WHAT TO WORK ON:
According to the text about self-love below, what did the writer do in one day as a baby, after hours of falling and getting back up?

DOCUMENT EXCERPT:
= = = = = = =
I really thought I loved myself. I love my life, I feel confident, and I have pretty high self-esteem. But high self-esteem is not the same as self love. Do I love myself when I feel sad, ugly, hurt, or embarrassed? Do I love myself when I’m failing and weak? Will I love myself if I hit rock bottom? What if I become unrecognizable, inside and out? The thought of failing and hitting rock bottom terrified me. If I let myself go like that, I’d hate myself. And so, I realized that my self love was based on conditions – that I felt good about myself, was doing well in life, was happy. From the day I could walk, I pushed myself with unreasonable determination. I was the baby that went from crawling to walking across the room in one day, after hours of falling and picking myself back up again. My drive accelerated me through school and my career. Now, I see that it came from both a healthy place of craving growth and an unhealthy place of feeling like I wasn’t good enough. I needed to achieve near-perfection in all aspects of my life: career, fitness, personal development, relationships, happiness, and more. I diligently constructed who I am today. Was it all so that I’d feel good about myself, so I could love myself? It’s easy to love yourself when things are going well in life. But this is a very conditional self-love.
= = = = = = =
DATA BLOCK:
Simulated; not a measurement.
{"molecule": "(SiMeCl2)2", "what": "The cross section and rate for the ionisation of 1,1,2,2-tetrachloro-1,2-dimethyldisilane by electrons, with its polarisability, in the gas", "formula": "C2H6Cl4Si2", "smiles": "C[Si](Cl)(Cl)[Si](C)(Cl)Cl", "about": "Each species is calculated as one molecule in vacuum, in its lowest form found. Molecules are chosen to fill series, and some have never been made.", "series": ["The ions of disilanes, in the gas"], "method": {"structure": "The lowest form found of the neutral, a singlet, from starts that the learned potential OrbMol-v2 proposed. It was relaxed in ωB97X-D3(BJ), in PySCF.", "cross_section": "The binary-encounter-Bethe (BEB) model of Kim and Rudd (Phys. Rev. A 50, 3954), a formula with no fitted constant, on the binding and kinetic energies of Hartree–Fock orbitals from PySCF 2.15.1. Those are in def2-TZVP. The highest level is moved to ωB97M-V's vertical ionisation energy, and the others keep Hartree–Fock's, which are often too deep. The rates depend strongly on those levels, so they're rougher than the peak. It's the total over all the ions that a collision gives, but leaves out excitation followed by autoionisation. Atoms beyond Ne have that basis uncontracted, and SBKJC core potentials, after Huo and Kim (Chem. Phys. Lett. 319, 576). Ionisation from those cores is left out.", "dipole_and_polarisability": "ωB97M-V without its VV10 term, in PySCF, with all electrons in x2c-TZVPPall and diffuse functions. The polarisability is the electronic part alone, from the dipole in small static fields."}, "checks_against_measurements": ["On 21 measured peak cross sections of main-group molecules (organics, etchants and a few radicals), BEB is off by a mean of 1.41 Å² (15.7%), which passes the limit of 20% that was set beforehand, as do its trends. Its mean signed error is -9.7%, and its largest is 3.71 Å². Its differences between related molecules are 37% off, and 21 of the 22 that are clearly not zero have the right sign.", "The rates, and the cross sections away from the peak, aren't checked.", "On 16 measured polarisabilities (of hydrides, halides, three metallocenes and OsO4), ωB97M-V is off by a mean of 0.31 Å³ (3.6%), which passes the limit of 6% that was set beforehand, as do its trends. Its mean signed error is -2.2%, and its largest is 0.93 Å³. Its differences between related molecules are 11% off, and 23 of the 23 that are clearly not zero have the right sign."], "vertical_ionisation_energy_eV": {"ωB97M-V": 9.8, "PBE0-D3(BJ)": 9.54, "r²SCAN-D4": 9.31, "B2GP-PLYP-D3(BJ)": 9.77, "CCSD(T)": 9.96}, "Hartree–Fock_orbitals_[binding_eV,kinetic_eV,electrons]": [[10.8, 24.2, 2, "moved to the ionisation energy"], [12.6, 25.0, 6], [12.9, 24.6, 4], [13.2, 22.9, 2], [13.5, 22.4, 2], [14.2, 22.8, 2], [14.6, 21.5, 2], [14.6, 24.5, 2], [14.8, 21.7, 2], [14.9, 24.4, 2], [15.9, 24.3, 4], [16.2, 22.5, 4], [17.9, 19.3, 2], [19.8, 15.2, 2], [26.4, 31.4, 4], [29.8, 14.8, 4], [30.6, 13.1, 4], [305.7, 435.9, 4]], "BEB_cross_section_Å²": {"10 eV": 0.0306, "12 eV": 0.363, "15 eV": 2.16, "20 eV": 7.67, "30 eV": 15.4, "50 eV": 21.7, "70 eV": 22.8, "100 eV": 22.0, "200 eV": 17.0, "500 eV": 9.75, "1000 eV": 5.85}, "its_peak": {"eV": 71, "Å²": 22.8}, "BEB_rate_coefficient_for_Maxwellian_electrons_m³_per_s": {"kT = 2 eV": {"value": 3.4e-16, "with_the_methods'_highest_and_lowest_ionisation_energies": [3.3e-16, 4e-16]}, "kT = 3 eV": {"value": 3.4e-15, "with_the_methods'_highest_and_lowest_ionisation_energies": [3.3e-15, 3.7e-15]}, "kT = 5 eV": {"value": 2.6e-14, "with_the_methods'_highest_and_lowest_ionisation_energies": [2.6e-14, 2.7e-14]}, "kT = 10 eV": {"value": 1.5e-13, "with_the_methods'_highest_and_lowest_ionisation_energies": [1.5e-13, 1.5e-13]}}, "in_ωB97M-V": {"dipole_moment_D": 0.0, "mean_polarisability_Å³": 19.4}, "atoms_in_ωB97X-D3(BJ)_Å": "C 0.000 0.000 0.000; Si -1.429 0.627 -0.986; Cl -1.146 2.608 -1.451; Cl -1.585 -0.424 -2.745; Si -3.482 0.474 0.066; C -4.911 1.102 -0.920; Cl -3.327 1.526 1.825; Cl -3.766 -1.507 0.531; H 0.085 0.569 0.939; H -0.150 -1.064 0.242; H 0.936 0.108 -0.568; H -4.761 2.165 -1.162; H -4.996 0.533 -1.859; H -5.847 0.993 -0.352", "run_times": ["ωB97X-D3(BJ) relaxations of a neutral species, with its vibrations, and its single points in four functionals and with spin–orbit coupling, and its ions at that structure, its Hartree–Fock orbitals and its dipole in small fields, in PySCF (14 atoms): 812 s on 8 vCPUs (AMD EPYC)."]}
= = = = = = =
ANSWER SPACE:
Went from crawling to walking across the room.